Pseudotachylyte in muscovite-bearing quartzite: Coseismic friction-induced melting and plastic deformation of quartz

Abstract

Thin (0.5–2 mm thick) pseudotachylyte veins occur within muscovite-bearing (∼10% volume), amphibolite-facies quartzites of the Schneeberg Normal Fault Zone (Austroalpine, Southern Tyrol, Italy). Pseudotachylytes are associated with precursor localized plastic microshear zones (50–150 μm thick) developed sub-parallel to the host-rock foliation and with conjugate sets oriented at a high angle to the foliation.

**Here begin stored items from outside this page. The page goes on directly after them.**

{"formula": "ScZrRuIr", "sg": "F-43m", "case": "Sc-site W, 1 in 8", "xc": "mBEEF", "D(E) averaged from about 0.4 eV below to about 0.4 eV above EF [states/eV per atom]": 0.623}
{"formula": "ScHf3Te8", "sg": "C2/m", "case": "neutral Sc self-interstitial, 24-atom cell", "xc": "HSE06+D3(BJ)", "D(E) averaged from about 0.4 eV below to about 0.4 eV above EF [states/eV per atom]": 0.189}
{"formula": "Fe2Pt5Ni7", "sg": "P4/mmm", "case": "Ni-site Zn (site 3 of 4), 14.3% Zn", "xc": "AM05", "D(E) averaged from about 0.4 eV below to about 0.4 eV above EF [states/eV per atom]": 1.178, "spin polarization near the Fermi level [%]": -37.53, "total magnetization of the cell [μ_B]": 10.36, "maximum atom-resolved spin moment [μ_B]": 2.733}
{"formula": "Zr6AuGa", "sg": "Pm-3", "case": "Ga-site Si, 1 in 4", "xc": "r2SCAN+SOC", "D(E) averaged from about 0.4 eV below to about 0.4 eV above EF [states/eV per atom]": 0.842}
{"formula": "HfZr4Co5", "sg": "P4/mmm", "case": "Zr-site Na (site 1 of 2), 1 in 16", "xc": "PBEsol", "D(E) averaged from about 0.4 eV below to about 0.4 eV above EF [states/eV per atom]": 0.942, "spin polarization near the Fermi level [%]": -0.88}
{"formula": "PtSSe", "sg": "P3m1", "case": "S-site P (site 3 of 4), 25% P", "xc": "LDA", "D(E) averaged from about 0.4 eV below to about 0.4 eV above EF [states/eV per atom]": 0.239}
{"formula": "Ti2NbB4", "sg": "Immm", "case": "Nb-site Sn, 1 in 5", "xc": "r2SCAN", "D(E) averaged from about 0.4 eV below to about 0.4 eV above EF [states/eV per atom]": 0.273}
{"formula": "TaNbSn", "sg": "I4mm", "case": "neutral Nb antisite on the Ta site, 27-atom cell", "xc": "AM05", "D(E) averaged from about 0.4 eV below to about 0.4 eV above EF [states/eV per atom]": 0.545}
{"formula": "Hf4FeCu3", "sg": "Pmmm", "case": "Cu-site Cd (next to 4 Cu, 2 Fe and 8 Hf), 1 in 12", "xc": "rev-vdW-DF2", "remark": "doubtful: the cells may differ in a second way, such as a distortion that only some of them made, so their differences needn't come from the stated change", "D(E) averaged from about 0.4 eV below to about 0.4 eV above EF [states/eV per atom]": 0.778}
{"formula": "δ-Pd2Al3", "case": "Pd-site Be, 1 in 18", "xc": "r2SCAN", "D(E) averaged from about 0.4 eV below to about 0.4 eV above EF [states/eV per atom]": 0.217}
{"formula": "Ta3Nb2Mo2P7", "sg": "P3m1", "case": "neutral Mo vacancy (site 1 of 2), 42-atom cell", "xc": "r2SCAN+SOC", "D(E) averaged from about 0.4 eV below to about 0.4 eV above EF [states/eV per atom]": 0.325}
{"formula": "Mg3Y3PtPd2", "sg": "P31m", "case": "Mg-site Sn, 1 in 9", "xc": "vdW-DF-C09", "D(E) averaged from about 0.4 eV below to about 0.4 eV above EF [states/eV per atom]": 0.686}
{"formula": "Pd2AgCu5", "sg": "I4/mmm", "case": "neutral Ag-on-Cu antisite (next to 2 Ag, 6 Cu and 4 Pd), 32-atom cell", "xc": "r2SCAN+D3(BJ)-ATM", "D(E) averaged from about 0.4 eV below to about 0.4 eV above EF [states/eV per atom]": 0.308}
{"formula": "Mg2VIn3S8", "sg": "R-3m", "case": "neutral Mg self-interstitial, 28-atom cell", "xc": "WC", "D(E) averaged from about 0.4 eV below to about 0.4 eV above EF [states/eV per atom]": 0.211, "spin polarization near the Fermi level [%]": 76.56, "total magnetization of the cell [μ_B]": 5.581, "maximum atom-resolved spin moment [μ_B]": 2.393}
{"formula": "Ta2Nb2Ru", "sg": "I4/mmm", "case": "Ta-site Hf, 1 in 10", "xc": "r2SCAN", "D(E) averaged from about 0.4 eV below to about 0.4 eV above EF [states/eV per atom]": 0.636}
{"formula": "L12 Ni3In", "case": "Ni-site Mn, 8.33% Mn", "xc": "PBEsol", "D(E) averaged from about 0.4 eV below to about 0.4 eV above EF [states/eV per atom]": 1.034, "spin polarization near the Fermi level [%]": -11.89, "total magnetization of the cell [μ_B]": 5.436, "maximum atom-resolved spin moment [μ_B]": 3.388}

Such microshear zones are characterized by recrystallization to ultrafine-grained (1–2 μm grain size) mosaic aggregates of quartz showing a transition from a host-controlled to a random crystallographic preferred orientation towards the shear zone interior. Subsequent coseismic slip mainly exploited these microshear zones. Microstructural analysis provides evidence of extensive friction-induced melting of the muscovite-bearing quartzite, producing a bimodal melt composition. First, the host-rock muscovite was completely melted and subsequently crystallized, mainly as K-feldspar. Then, about 60% volume of the ultrafine-grained quartz underwent melting and crystallized as spherulitic rims (mostly consisting of quartz ± Ti ± Fe) around melt-corroded quartz clasts. The two melts show immiscibility structures in the major injection veins exploiting microshear zones at high angles to the quartzite foliation. In contrast, they were mechanically mixed during flow along the main fault veins.